→ **Directions for this task**
Quote the entries below from the line with "0 K 12.36 eV" through the line with "First-principles data", both ends included, and only those lines.

→ **Exercise inputs**
Simulation summary

* gas-phase dissociative electron attachment e⁻ + Hf(OMe)4(AsH3) → Hf(OMe)3(AsH3)⁻ (rearranged) + OCH3: B2GP-PLYP-D3(BJ)//ωB97X-D3(BJ) (remark: not checked against measurements) thermodynamic threshold energy at 0 K 4.65 eV
* gas-phase dissociative ionization e⁻ + Ga(acac)3 → Ga(acac)2 + acac⁺ (rearranged) + 2 e⁻, acac: acetylacetonato: PBE0-D3(BJ)//ωB97X-D3(BJ) (remark: not checked against measurements) thermodynamic threshold energy at 0 K 12.36 eV
* electron-impact ion-pair formation from gas-phase CHCl giving CH⁺ and Cl⁻: PBE0-D3(BJ)//ωB97X-D3(BJ) (remark: not checked against measurements; a ground state's spin is unsure) thermodynamic threshold energy at 0 K 11.59 eV
* gas-phase dissociative ionization e⁻ + C6F12O → i-C3F7 + CF3CF2CO⁺ + 2 e⁻, parent molecule: perfluoro(2-methyl-3-pentanone): B2GP-PLYP-D3(BJ)//ωB97X-D3(BJ) (remark: this method's mean absolute error is over its lab check's limit) thermodynamic threshold energy at 0 K 11.67 eV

optB88-vdW run on B11 TiAg, W_Ti defect, substitution level 1/16 (remark: doubtful: it includes the strain energy of another functional's geometry) finished: substitutional energy = 1.15 eV
DFT-PBEsol run on SnGe (Cm, #8), As_Ge defect (next to 2 Ge and 2 Sn), substitution level 1/18 finished: substitutional energy = 0.20 eV
DFT-r2SCAN run on SrAuP (P2₁3, #198), Y_Sr defect, substitution level 1/8 finished: substitutional energy = 0.42 eV
DFT-PBEsol run on NbMo₇ (P4/mmm, #123), Ti_Mo defect (site 1 of 4), substitution level 1/28 finished: substitutional energy = -0.70 eV
DFT-HSE06 run on MnZnGa₂ (P4/mmm, #123), Cu_Zn defect, substitution level 1/8 finished: substitutional energy = -0.14 eV
DFT-r2SCAN run on La₅Ni₂Sb (Fmmm, #69), Bi_Sb defect, substitution level 1/4 finished: substitutional energy = 0.51 eV
DFT-HSE06 run on Cu₂HgSnTe₄ (I4̄2m, #121), Na_Hg defect, substitution level 1/4 (remark: doubtful: it includes the strain energy of another functional's geometry) finished: substitutional energy = -0.32 eV
PET-OMAD-S (machine-learned potential) run on NbMo3SSe7 (P3m1), Cl substituting for S, 1 in 4 (remark: doubtful: it includes the strain energy of another functional's geometry) finished: substitutional energy = 0.68 eV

First-principles data

Task: estimate the DFT (LDA) result for Pb₄Si₃C (space group P3m1, #156).
Answer: atomic volume 24.9 Å³/atom

Q: What does DFT-PBEsol give for GaAgSe₂O₈ (space group C2/m, #12)?
A: The atomic volume is 13.5 Å³/atom.

Q: What does optB88-vdW give for GaInSc₂N₄ (space group P3m1, #156) (-0.8% [0001] uniaxial strain)?
A: The atomic volume is 14.1 Å³/atom.

Q: What does DFT-r2SCAN give for InNa₂SbIBr₅ (space group P1, #1)?
A: The atomic volume is 34.7 Å³/atom.

Task: estimate the DFT-HSE06 result for NiCuW₂ (space group Pmm2, #25).
Answer: atomic volume 13.4 Å³/atom

Task: estimate the DFT-PBEsol result for AlHgAsSe (space group R3m, #160).
Answer: atomic volume 25.4 Å³/atom

Task: estimate the rev-vdW-DF2 result for palladium dioxide (PdO₂) (space group P6₃mc, #186).
Answer: atomic volume 11.6 Å³/atom

Task: estimate the DFT (LDA) result for AlAgRu₄Mo₂ (space group R3̄m, #166).
Answer: atomic volume 14.0 Å³/atom

Task: estimate the r2SCAN+SOC result for Cs₂GeF₄Br₂ (space group I4/mmm, #139).
Answer: atomic volume 28.9 Å³/atom

Q: What does DFT-PBEsol give for Nb₄Se₃S (space group P6̄m2, #187) (pressurized to 15 GPa)?
A: The atomic volume is 15.6 Å³/atom.

Q: What does MACE-MPA-0 (machine-learned potential) give for ZrBaAsPO₈ (space group Cm, #8)?
A: The atomic volume is 16.3 Å³/atom.

Q: What does DFT-PBEsol give for Mg₂BeO₃ (space group Imm2, #44)?
A: The atomic volume is 10.1 Å³/atom.

Task: estimate the DFT-HSE06 result for InB₂P₃ (space group P3m1, #156).
Answer: atomic volume 15.8 Å³/atom

Q: What does DFT-HSE06 give for LaMn2Si2 (space group I4/mmm) (remark: doubtful)?
A: The atomic volume is 19.6 Å³/atom.
Experiment gives LaMn2Si2 (I4/mmm) a volume of 17.96 Å³/atom (diffraction).

Task: estimate the DFT-PBEsol result for TaK₃Se₃S (space group Cm, #8).
Answer: atomic volume 31.8 Å³/atom

Q: What does OFR2 give for bcc gold?
A: The atomic volume is 17.2 Å³/atom.
In experiments on Au (Fm-3m), the volume is 16.88 Å³/atom (293 K, diffraction).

Simulation summary

Within HSE06 ΔSCF on r2SCAN geometries, a hydroxyl's O at interstitial H (charge -1; with two electrons trapped on metals) in amorphous InGaZnO4 with a low mass density of 5.53 g cm⁻³ (remark: a learned potential made the glass; some sites may ionize in a larger cell; some sites aren't minima in HSE06; most sites include a lasting rearrangement of the glass; most sites are probably less stable than at charge +1) is found to have an O 1s binding energy shift scatter (1σ, 32 sites) of 0.65 eV.
A hydroxyl's O at interstitial H (charge -1; with two electrons trapped on metals) in amorphous 3:1:1 indium-gallium-zinc oxide was studied in r2SCAN ΔSCF (remark: a learned potential made the glass; most sites may ionize in a larger cell; most sites include a lasting rearrangement of the glass; most sites are probably less stable than at charge +1), where its O 1s binding energy shift scatter (1σ, 15 sites) equals 0.37 eV.
Within LAK ΔSCF on r2SCAN geometries, a hydroxyl's O at interstitial H (charge +1) in non-crystalline In-Zn oxide of metal composition In:Zn = 1:3 (remark: a learned potential made the glass; some sites include a lasting rearrangement of the glass) is found to have an O 1s binding energy shift scatter (1σ, 15 sites) of 0.34 eV.
Within LAK ΔSCF on r2SCAN geometries, the O atom (of those within 4 Å) whose 1s level changes most at interstitial H (charge -1) in non-crystalline Ga-Zn oxide of metal composition Ga:Zn = 1:5 (remark: not checked against measurements; a learned potential made the glass; some sites include a lasting rearrangement of the glass; most sites probably have a lower form) is found to have an O 1s binding energy shift scatter (1σ, 8 sites) of 0.56 eV.
Within LAK ΔSCF on r2SCAN geometries, a hydroxyl's O at interstitial H (charge -1; with two electrons trapped on metals) in amorphous 2:3:1 indium-gallium-zinc oxide (remark: a learned potential made the glass; some sites may ionize in a larger cell; some sites include a lasting rearrangement of the glass; most sites are probably less stable than at charge +1) is found to have an O 1s binding energy shift scatter (1σ, 8 sites) of 0.38 eV.
A hydroxyl's O at interstitial H (charge -1; with two electrons trapped on metals) in non-crystalline In-Ga oxide of metal composition In:Ga = 2:1 was studied in LAK ΔSCF on r2SCAN geometries (remark: a learned potential made the glass; some sites may ionize in a larger cell; some sites aren't minima in HSE06; some sites include a lasting rearrangement of the glass; most sites are probably less stable than at charge +1), where its O 1s binding energy shift scatter (1σ, 8 sites) equals 0.76 eV.
Within LAK ΔSCF on r2SCAN geometries, a hydroxyl's O at interstitial H (charge +1) in amorphous 4:1:1 indium-gallium-zinc oxide (remark: a learned potential made the glass; some sites aren't minima in HSE06; some sites include a lasting rearrangement of the glass) is found to have an O 1s binding energy shift scatter (1σ, 16 sites) of 0.42 eV.
Within LAK ΔSCF on r2SCAN geometries, a hydroxyl's O at interstitial H (charge -1; with two electrons trapped on metals) in amorphous In-Zn oxide (In:Zn = 1:2) (remark: a learned potential made the glass; most sites may ionize in a larger cell; some sites include a lasting rearrangement of the glass; most sites are probably less stable than at charge +1) is found to have an O 1s binding energy shift scatter (1σ, 8 sites) of 0.57 eV.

Computed values

Q: What does PBEsol give for GaTaO4 in C2/m, monoclinic (remark: doubtful)?
A: The effective mass of electrons is 1.49 m_0.

Q: What does r²SCAN give for TiW2 in Fd-3m, cubic?
A: The dimensionless electron–phonon coupling λel-ph is 0.211 and the electron mean free path at room temperature is 16.97 nm.

Task: estimate the PBEsol result for Ag2AuTlTiO4 in P-42m, tetragonal (remark: doubtful: the gap is so narrow that the bands may be inverted).
Answer: hole effective mass mh* harmonically averaged over directions 1.147 m_0

Q: What does rev-vdW-DF2 give for BTe in R-3m?
A: The mean atomic volume is 21 Å³/atom.

Q: What does r2SCAN+D3(BJ)-ATM give for Pt2CuIn in Fm-3m?
A: The calculated VBM–CBM gap is 0.0 eV.

Task: estimate the r2SCAN+D4 result for InAl2P2As in I-4m2, tetragonal (-1.5% biaxial strain in the (110) plane).
Answer: mean atomic volume 22 Å³/atom

Task: estimate the LDA result for ordered Ge0.25Si0.75 in I-42d, tetragonal (+3% uniaxial strain along [100]).
Answer: mean atomic volume 21 Å³/atom

Task: estimate the HISS result for Mg3Zr4Al in P4/mmm, tetragonal.
Answer: calculated VBM–CBM gap 0.0 eV

Task: estimate the r2SCAN+SOC result for YNbS4 in P2/c, monoclinic.
Answer: enthalpy of formation -1.6 eV/atom

Q: What does r²SCAN give for Li2In in I4/mmm (on the lattice of Mg2In) (remark: doubtful)?
A: The Fermi-surface average of vF is 9.513 10⁵ m/s.

Q: What does r²SCAN give for K3Sr3P2Sb in P-62m?
A: The enthalpy of formation is -0.7 eV/atom.

Task: estimate the PET-OMat-S (machine-learned potential) result for zircon-type YVO4.
Answer: mean atomic volume 14 Å³/atom
As measured, it has a volume of 13.28 Å³/atom (diffraction).

Q: What does HSE06 give for MgNb2Ru3 in P4/mmm, tetragonal?
A: The stiffness matrix element C44 is 95.63 GPa, the polycrystalline Poisson's ratio ν (Hill average) is 0.248, the polycrystalline P-wave velocity is 6.060 km/s, the transverse wave speed cT in a polycrystalline solid is 3.508 km/s and the Debye temperature from elastic constants is 465.0 K.

Q: What does r²SCAN give for thortveitite-type Lu2Si2O7?
A: The Lu–neighbour distance averaged over the 6 closest atoms is 2.225 Å.

Task: estimate the LDA result for Zn3Al in P-6m2, hexagonal.
Answer: mean atomic volume 14 Å³/atom

Q: What does r²SCAN give for NaPtPO4 in I4/mcm, tetragonal?
A: The direction-averaged optical dielectric constant is 3.107, the n_avg (long-wavelength limit, mean over directions) is 1.763 and the birefringence (ne − no) is 0.508.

r2SCAN predicts that a Zn atom (bonded to 4 O at 1.87 to 2.23 Å) in reduced-density amorphous InGaZnO$_{4}$ (ρ = 5.24 g cm⁻³) (pristine, quenched model 7) (remark: such values missed their lab check; a learned potential made the glass) has a nuclear quadrupole coupling constant C_Q of ⁶⁷Zn of -31.6 MHz and an EFG asymmetry parameter η of 0.86.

→ **Output of the exercise**
* gas-phase dissociative ionization e⁻ + Ga(acac)3 → Ga(acac)2 + acac⁺ (rearranged) + 2 e⁻, acac: acetylacetonato: PBE0-D3(BJ)//ωB97X-D3(BJ) (remark: not checked against measurements) thermodynamic threshold energy at 0 K 12.36 eV
* electron-impact ion-pair formation from gas-phase CHCl giving CH⁺ and Cl⁻: PBE0-D3(BJ)//ωB97X-D3(BJ) (remark: not checked against measurements; a ground state's spin is unsure) thermodynamic threshold energy at 0 K 11.59 eV
* gas-phase dissociative ionization e⁻ + C6F12O → i-C3F7 + CF3CF2CO⁺ + 2 e⁻, parent molecule: perfluoro(2-methyl-3-pentanone): B2GP-PLYP-D3(BJ)//ωB97X-D3(BJ) (remark: this method's mean absolute error is over its lab check's limit) thermodynamic threshold energy at 0 K 11.67 eV

optB88-vdW run on B11 TiAg, W_Ti defect, substitution level 1/16 (remark: doubtful: it includes the strain energy of another functional's geometry) finished: substitutional energy = 1.15 eV
DFT-PBEsol run on SnGe (Cm, #8), As_Ge defect (next to 2 Ge and 2 Sn), substitution level 1/18 finished: substitutional energy = 0.20 eV
DFT-r2SCAN run on SrAuP (P2₁3, #198), Y_Sr defect, substitution level 1/8 finished: substitutional energy = 0.42 eV
DFT-PBEsol run on NbMo₇ (P4/mmm, #123), Ti_Mo defect (site 1 of 4), substitution level 1/28 finished: substitutional energy = -0.70 eV
DFT-HSE06 run on MnZnGa₂ (P4/mmm, #123), Cu_Zn defect, substitution level 1/8 finished: substitutional energy = -0.14 eV
DFT-r2SCAN run on La₅Ni₂Sb (Fmmm, #69), Bi_Sb defect, substitution level 1/4 finished: substitutional energy = 0.51 eV
DFT-HSE06 run on Cu₂HgSnTe₄ (I4̄2m, #121), Na_Hg defect, substitution level 1/4 (remark: doubtful: it includes the strain energy of another functional's geometry) finished: substitutional energy = -0.32 eV
PET-OMAD-S (machine-learned potential) run on NbMo3SSe7 (P3m1), Cl substituting for S, 1 in 4 (remark: doubtful: it includes the strain energy of another functional's geometry) finished: substitutional energy = 0.68 eV

First-principles data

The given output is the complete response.